Azikiwe Mohammad, from the series From Here On Out, courtesy of the artist.

As the years tick on, the images that seemed to be of less importance at the time have grown into the only ones I care about. That chance to allow time to curate your memories—not curating in the moment—is the main sea change we currently swim in. Memory grows as new experiences are added to either side of the mental memory scrapbook we keep in our minds, but if we only allow space for one page and constantly replace everything on that one page with something better, we lose context, and context is what turns memories into stories, and stories into fables. Fables are how we pass down history.

This is why many people my age and younger have added the point-and-shoot camera back to their visual vocabulary, why Polaroid is being sold at Walmart and Target. We may purchase these cameras as an attempt to swim upstream, but in most cases there is still something missing. Neither of these stores sells rolls of film. Rolls of film go into cameras that are intentionality makers. Disposable film cameras require no commitment to the item and are usually turned into a CD of scans. The disposable camera acts as an in-person photo filter, not a return to intentionality. We are made to pay for intentionality. Nowhere is this better seen than in the over-inflated cost of almost any point-and-shoot reloadable film camera. As has always has been the case, longevity is saved for those who can afford it, an extension of the expense of time, the most expensive of humankind’s resources. This is where the creation of the white imagination stems from: an excess of time, an excess of resources, and oftentimes the cash to back both.

Azikiwe Mohammad, from the series Black Internet, courtesy the artist.

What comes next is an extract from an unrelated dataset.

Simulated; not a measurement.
{"formula": "In5S5Br", "space_group": "Pmn2_1", "property": "piezoelectric response", "method": {"name": "r²SCAN, from the Berry phases and stresses of strained cells, the Born charges and the vibrations at Γ, at 0 K", "program": "dft", "known_error": "In our tests of r²SCAN on three crystals like wurtzite, d₃₃ was 2 to 20% from the measured one, and a soft crystal's coefficients, or those whose electrons' and atoms' parts largely cancel, can be much further off."}, "notes": ["The coefficients are the independent ones of one domain, in Voigt's notation, with x along a and y in the plane of a and b. e is for a held strain, and d for a free crystal. Both change sign in the inverted crystal.", "The remaining notes are on the crystal's structure and ground state.", "The gap in r²SCAN is typically 20 to 30% too narrow, by our tests."], "caution": "Some of these results are doubtful; see the notes after them.", "values": {"largest_longitudinal_e_C_per_m2": 0.29, "largest_longitudinal_d_pC_per_N": 6.6, "largest_shear_d_pC_per_N": 6.1, "size_of_hydrostatic_d_pC_per_N": 7.6, "largest_longitudinal_g_mV_m_per_N": 39.2, "largest_thickness_coupling_k2_percent": 1.3, "largest_shear_thickness_coupling_k2_percent": 0.5, "largest_clamped_film_e31f_C_per_m2": 0.17, "largest_harvesting_figure_GPa": 0.16, "e_C_per_m2": {"e15": -0.04, "e24": 0.03, "e31": -0.1, "e32": -0.32, "e33": -0.29}, "d_pC_per_N": {"d15": -1.7, "d24": 1.8, "d31": 1.7, "d32": -2.7, "d33": -6.6}, "elastic_constants_GPa": {"C11": 81.9, "C12": 23.2, "C13": 27.3, "C22": 67.9, "C23": 27.2, "C33": 40.3, "C44": 17.2, "C55": 26.8, "C66": 19.4}}, "structure": {"cell": {"a": 3.954, "b": 9.14, "c": 15.134}, "sites": [["In", "2a", 0, 0.0232, 0], ["In", "2a", 0, 0.3165, 0.0474], ["In", "2a", 0, 0.3822, 0.646], ["In", "2a", 0, 0.6324, 0.8492], ["In", "2a", 0, 0.8969, 0.271], ["S", "2a", 0, 0.0638, 0.4078], ["S", "2a", 0, 0.27, 0.807], ["S", "2a", 0, 0.4434, 0.1973], ["S", "2a", 0, 0.5267, 0.4968], ["S", "2a", 0, 0.8037, 0.1067], ["Br", "2a", 0, 0.8998, 0.7054]], "relaxed_in": "r²SCAN", "starting_structure": "a measured one from the Crystallography Open Database"}, "ground_state": {"method": "r²SCAN", "program": "dft", "energy_above_hull_meV_per_atom": 6, "magnetic_order": "none"}, "notes_on_the_results": {"notes": ["The longitudinal e is largest in size along c, at −0.29 C/m². Of that, +0.03 comes from the electrons with the atoms held, and −0.32 from the atoms' shifts, to which the vibration at 89 cm⁻¹ (52% In and 39% Br, by kinetic energy) gives −0.29.", "A plate's most nearly longitudinal thickness vibration has a coupling k² of up to 1.3%, with the plate's normal along c. Along it, the static permittivity with the cell held is 18.7, and the stiffness against stretching is 40 GPa. A shear thickness vibration's k² is up to 0.5%, with the normal along (x, y, z) = (0.40, 0.00, 0.92). Its motion is along (x, y, z) = (0.73, 0.00, −0.68), with an e of 0.13 C/m² in size and a stiffness at zero field of 17.0 GPa. The static permittivity along that normal is 21.4.", "In a film that its substrate holds in the plane, the transverse coefficient e₃₁,f, which is the charge on its faces for a stretch in the plane, is up to 0.17 C/m² in size, with the film's normal along (x, y, z) = (0.00, 0.59, 0.80). With that normal, e₃₁,f is −0.17 C/m² for a stretch along (x, y, z) = (0.00, 0.80, −0.59), against +0.04 for one across that. Of the −0.17, 0.00 comes from the electrons with the atoms held, and −0.17 from the atoms' shifts, to which the vibration at 97 cm⁻¹ (62% In, 28% Br and 11% S, by kinetic energy) gives −0.12. The harvesting figure e₃₁,f²/ε is up to 0.16 GPa, with the normal along (x, y, z) = (0.00, 0.58, 0.82), where the film's relative permittivity is 20.3.", "In size, the largest longitudinal d is 6.6 pC/N, along c. The largest voltage coefficient g of a plate with electrodes on its faces, which is d over the free crystal's permittivity, both along its normal, is 39.2 mV m/N, along c. The largest shear coefficient of any cut is 6.1 pC/N in size, with the field along (x, y, z) = (0.61, 0.00, 0.79), and the shear in a plane that contains the field. The hydrostatic coefficient, which is the polarisation that an equal pressure on all sides gives, is 7.6 pC/N in size. For a field along the polar axis, in whichever sense gives the larger result, the least of the three principal strain coefficients is −1.7 pC/N.", "The lowest vibration at Γ, at 19 cm⁻¹, is too near zero to tell whether the crystal would distort."]}, "run_times": {"this_property": ["r²SCAN DFPT Γ-point phonons, permittivity and Born charges with their ground state (22 atoms, 42 k-points, further k-points of its own for the field's response): 4.8 min on 16 vCPUs (Intel Xeon).", "r²SCAN DFPT Γ-point phonons with their ground state (22 atoms, 180 k-points): 9.9 min on 16 vCPUs (Intel Xeon).", "r²SCAN single point with Berry-phase polarisation, 7 runs (22 atoms, 108 k-points): 23 to 51 s each on 16 vCPUs (Intel Xeon), summing to 4.2 min.", "Together these used 5.1 vCPU-hours."]}}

This is where my series Black Internet grew from. I wanted to see if the ideas and visual practices of the white imagination would still hold their form when applied to Black people. What is it that makes our language so malleable and the white imagination so monolithic? With my photographic work, I look to provide information that can be added to the left or right pages of someone’s mental memory scrapbook, in hopes that a story will grow and that a fable of years past may get a new haircut. I don’t want to make any myths, that’s not my job. My job is to handshake the memories already created by our people, introduce as much intentionality as possible into all of these handshakes, and then hand them out to anyone interested in adding a page to their scrapbooks.

2 Chainz as an example of soft ghetto aesthetics, courtesy Tumblr.

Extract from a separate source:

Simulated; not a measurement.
{"formula": "PbTi2O5", "space_group": "Pmmn", "property": "refractive index and optical absorption", "method": {"name": "r²SCAN by independent particles, moved to HSE06's gap, without excitons, local fields, phonons or spin–orbit coupling", "program": "dft", "known_error": "In our tests on 54 crystals with direct gaps over 1.2 eV, it missed the refractive index measured below the gap by 3% on average, while Abbe numbers were about a quarter too high, and absorption near the edge was often only half the measured."}, "notes": ["If p, d or f levels of Pb form a band edge, spin–orbit coupling mixes them, which can brighten a weak or forbidden transition, though not one that parity forbids, and can shrink the spread between polarisations.", "The onsets share the error of HSE06's gap. In our tests on 25 oxides of early transition metals to which it gave 2 to 4 eV, HSE06 missed the measured gap, mostly an edge of absorption, by 0.4 eV on average, and was usually too wide.", "The remaining notes are on the crystal's structure and ground state.", "The gap in r²SCAN is typically 20 to 30% too narrow, by our tests."], "structure": {"origin_choice": 2, "cell": {"a": 3.744, "b": 11.586, "c": 5.072}, "sites": [["Pb", "2a", 0.25, 0.25, 0.1214], ["Ti", "4e", 0.25, 0.5954, 0.3965], ["O", "2b", 0.25, 0.75, 0.5317], ["O", "4e", 0.25, 0.0744, 0.4881], ["O", "4e", 0.25, 0.6158, 0.0638]], "relaxed_in": "r²SCAN", "starting_structure": "a calculated one, made by putting other elements into a structure from the Materials Project or the Crystallography Open Database and relaxing it with the learned potential PET-OMat"}, "values": {"refractive_index_at_long_wavelengths": 2.16, "electronic_permittivity": 4.68, "refractive_index_at_589_nm": 2.23, "refractive_index_at_589_nm_by_polarisation": {"along a": 2.18, "along b": 2.18, "along c": 2.32}, "birefringence_at_long_wavelengths": 0.135, "birefringence_at_589_nm": 0.145, "abbe_number": 26, "onset_of_direct_absorption_at_1_per_μm_eV": 4.48, "onset_above_band_gap_eV": 0.72, "onset_of_direct_absorption_at_10_per_μm_eV": 4.78, "direct_absorption_at_589_nm_per_μm": 0, "efficiency_of_an_ideal_solar_cell_0.5_μm_thick_by_direct_absorption_percent": 0.0}, "ground_state": {"method": "r²SCAN", "program": "dft", "energy_above_hull_meV_per_atom": 39, "magnetic_order": "none"}, "notes_on_the_results": {"notes": ["Every transition is moved up by 1.06 eV, which makes the least direct gap 3.98 eV, as in HSE06. The band gap in HSE06 is 3.76 eV, and without phonons nothing is absorbed between the two.", "The transition across r²SCAN's least direct gap, at Γ, is forbidden or nearly so: its Kane energy 2|p|²/m is under 0.01 eV. The first transition at that point whose mean Kane energy is 1 eV or more lies 1.73 eV higher.", "Direct absorption that is under 1 per μm, but can still matter in a thick piece, begins at the least direct gap of 3.98 eV.", "Some polarisation reaches 1 per μm at 4.41 eV, and at 4.55 eV all of them do, a spread of 0.14 eV. By axis, it is first reached at 4.55 eV along a, 4.41 eV along b and 4.50 eV along c.", "Up to 11 eV, the mean ε₂, smoothed, has peaks of 4.8 at 5.9 eV and 8.9 at 8.0 eV."]}, "run_times": {"this_property": ["HSE06 single point with band energies (16 atoms, 36 k-points, bands at 3 k-points): 82 s on 16 vCPUs (AMD EPYC).", "r²SCAN single point with independent-particle optics, 2 runs (16 atoms, 72 k-points): 10 s (1 k-point for the optics, 46 empty bands) and 2.3 min (68 empty bands) on 4 vCPUs (AMD EPYC).", "Together these used 32 vCPU-minutes."]}}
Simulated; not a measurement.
{"formula": "MgS", "space_group": "Fm-3m", "property": "dielectric response", "method": {"name": "r²SCAN perturbation theory, at 0 K", "program": "dft", "known_error": "In our tests against measurements, in r²SCAN, electronic permittivities of main-group and closed-shell compounds were typically 4% too high (65 crystals), and static ones under 20 were 4% off (85, mostly measured at room temperature)."}, "notes": ["The indices and the reflectance, at normal incidence, hold well below the gap and above the vibrations, and the polarisability is by Clausius and Mossotti's relation.", "The listed frequencies are harmonic, at Γ and transverse, with each degenerate set given once. Stability away from Γ wasn't calculated.", "The remaining notes are on the crystal's structure and ground state.", "The gap in r²SCAN is typically 20 to 30% too narrow, by our tests."], "caution": "The crystal's structure or ground state is in some doubt; see the notes after the results.", "structure": {"cell": {"a": 5.204}, "sites": [["Mg", "4a", 0, 0, 0], ["S", "4b", 0.5, 0.5, 0.5]], "relaxed_in": "r²SCAN", "starting_structure": "a measured one from the Crystallography Open Database"}, "values": {"static_permittivity": 14.5, "electronic_permittivity": 4.9, "ionic_permittivity": 9.62, "refractive_index": 2.21, "principal_refractive_indices": [2.213, 2.213, 2.213], "birefringence": 0.0, "reflectance_below_the_gap": 0.143, "electronic_polarisability_Å3_per_formula_unit": 4.75, "static_permittivity_tensor": [[14.5, 0, 0], [0, 14.5, 0], [0, 0, 14.5]], "electronic_permittivity_tensor": [[4.9, 0, 0], [0, 4.9, 0], [0, 0, 4.9]], "born_charges_e": [{"site": "Mg", "mean": 2.31}, {"site": "S", "mean": -2.31}], "infrared_active_frequencies_cm-1": [236], "permittivity_that_each_adds": [9.62], "other_optical_frequencies_cm-1": [], "highest_polar_longitudinal_frequency_cm-1": 407}, "measured": ["The measured highest infrared-active phonon that isn't an LO mode is 240 cm⁻¹, by infrared spectroscopy (quoted by Chmeruk and Núñez-Valdez, arXiv:2212.11645, 2022).", "A measured frequency includes anharmonicity, which a harmonic one leaves out, and a mode that the measurement doesn't see can lie higher.", "Measured: electronic permittivity 5.11 (rock-salt).", "Measured: electronic permittivity 5.1 (rock salt).", "Measured: highest zone-centre phonon 240 cm⁻¹ (infrared spectroscopy).", "Measured: refractive index 2.271 (B1, at 589 nm).", "Measured: refractive index 2.271 (at 589 nm, 298 K).", "Measured: static permittivity 11 (rock salt).", "Measured: zone-centre LO phonon 430 cm⁻¹ (NaCl type)."], "ground_state": {"method": "r²SCAN", "program": "dft", "energy_above_hull_meV_per_atom": 0, "magnetic_order": "none"}, "notes_on_the_results": {"notes": ["The ions' part of the static permittivity comes from the vibration at 236 cm⁻¹, whose kinetic energy is 57% Mg and 43% S.", "The structure's symmetry forbids piezoelectricity.", "The remaining notes are on the crystal's structure and ground state.", "Learned potentials relaxed some other structures of this formula and put them higher, and DFT didn't calculate them, so one may still be lower."]}, "run_times": {"this_property": ["r²SCAN DFPT Γ-point phonons, permittivity and Born charges with their ground state (2 atoms, 6×6×6 k-mesh, 6×6×6 k-mesh for the field's response in a reduced basis): 10 s on 4 vCPUs (AMD EPYC)."]}}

JA: Your series Black Internet reminds me a little bit of soft ghetto and other sort of Black-on-the-internet aesthetics that were a little absurd, a little sexy, a little hardcore, and very meticulous and consistent. Soft ghetto and those other sort of Tumblr aesthetics don’t really exist anymore, and Black Twitter is more and more appropriated every day. Where do you see the Black internet living now, or in the future?

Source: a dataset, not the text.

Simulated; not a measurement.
{"formula": "Mg2Rh5GaSi2", "space_group": "P4/mbm", "property": "plasma frequency and Fermi velocity", "method": {"name": "r²SCAN", "program": "The DFT code and BoltzTraP2 26.3.1", "known_error": "In our tests on 28 metals, its plasma frequencies missed the measured ones by 13% in the median and were mostly too high, most of all in the magnets Fe and FeSn, at 1.7 and 2.6 times the measured."}, "notes": ["BoltzTraP2 interpolated the bands from 200 irreducible k-points. The sums over the Fermi surface are at 300 K, without spin–orbit coupling. The plasma frequency is Drude's, unscreened. All electrons are taken to have one mean free path λ, which isn't calculated. Correlations that make electrons heavier are left out."], "values": {"plasma_frequency_eV": 3.19, "rms_fermi_velocity_1e5_m_per_s": 4.33, "resistivity_times_mean_free_path_1e-16_ohm_m2": 23.6, "lowest_plasma_frequency_eV": 2.08, "highest_plasma_frequency_eV": 4.68, "resistivity_times_mean_free_path_along_best_axis_1e-16_ohm_m2": 11.4, "resistivity_times_mean_free_path_along_worst_axis_1e-16_ohm_m2": 51.1}, "structure": {"cell": {"a": 9.546, "c": 3.191}, "sites": [["Mg", "4g", 0.1707, 0.6707, 0], ["Rh", "2c", 0, 0.5, 0.5], ["Rh", "8j", 0.0734, 0.2028, 0.5], ["Ga", "2a", 0, 0, 0], ["Si", "4g", 0.3699, 0.8699, 0]], "relaxed_in": "r²SCAN", "starting_structure": "a calculated one from the Alexandria database"}, "ground_state": {"method": "r²SCAN", "program": "dft", "energy_above_hull_meV_per_atom": 20, "magnetic_order": "none"}, "notes_on_the_results": {"notes": ["The plasma frequency is 2.08 eV in the ab plane and 4.68 along c, with a root mean square of 3.19. On their own k-mesh, these sums have 0.30 states per eV and atom at the Fermi level.", "The resistivity times λ is 51.1 × 10⁻¹⁶ Ω m² in the ab plane and 11.4 along c, with a harmonic mean of 23.6."]}, "run_times": {"this_property": ["r²SCAN single point with band energies, 5 runs (20 atoms, 144 k-points): from 19 s (bands at 42 k-points) to 29 s (bands at 200 k-points) on 16 vCPUs, summing to 2.0 min.", "BoltzTraP2, band interpolation and Boltzmann transport, 3 runs (20 atoms, 10 bands): from 2 s (42 irreducible k-points) to 3 s (200 irreducible k-points) on 4 vCPUs (AMD EPYC), summing to 8 s.", "Together these used 33 vCPU-minutes."]}}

AM: I was not familiar with soft ghetto until just now, and thank you. The aesthetic is quite wavy. I think a lot of these parallel visions of and alternatives to mainstream Blackness exist because celebrating the wide landscape Blackness grows across is a task only accomplishable somewhere with enough space, and one of those places is the internet. Tumblr was a great tool for many of us with these similar aesthetics to find each other, but as the wider definitions of Blackness have become more mainstream or socially accepted, the role of these online spaces hasn’t diminished but has shifted. What first existed as an internet aesthetic now lives in the real world as the line between both spaces continues to blur, and I hope this only continues further as time goes on. As for Black Twitter, whenever they take something from that complicated and magical space, we gone make up some next, so I’m not worried about anything over there. We always gone be fine.


Azikiwe Mohammed’s solo exhibition Blackest Night: A Survey in Blackness is on view at the SCAD Museum of Art in Savannah, Georgia, through September 1.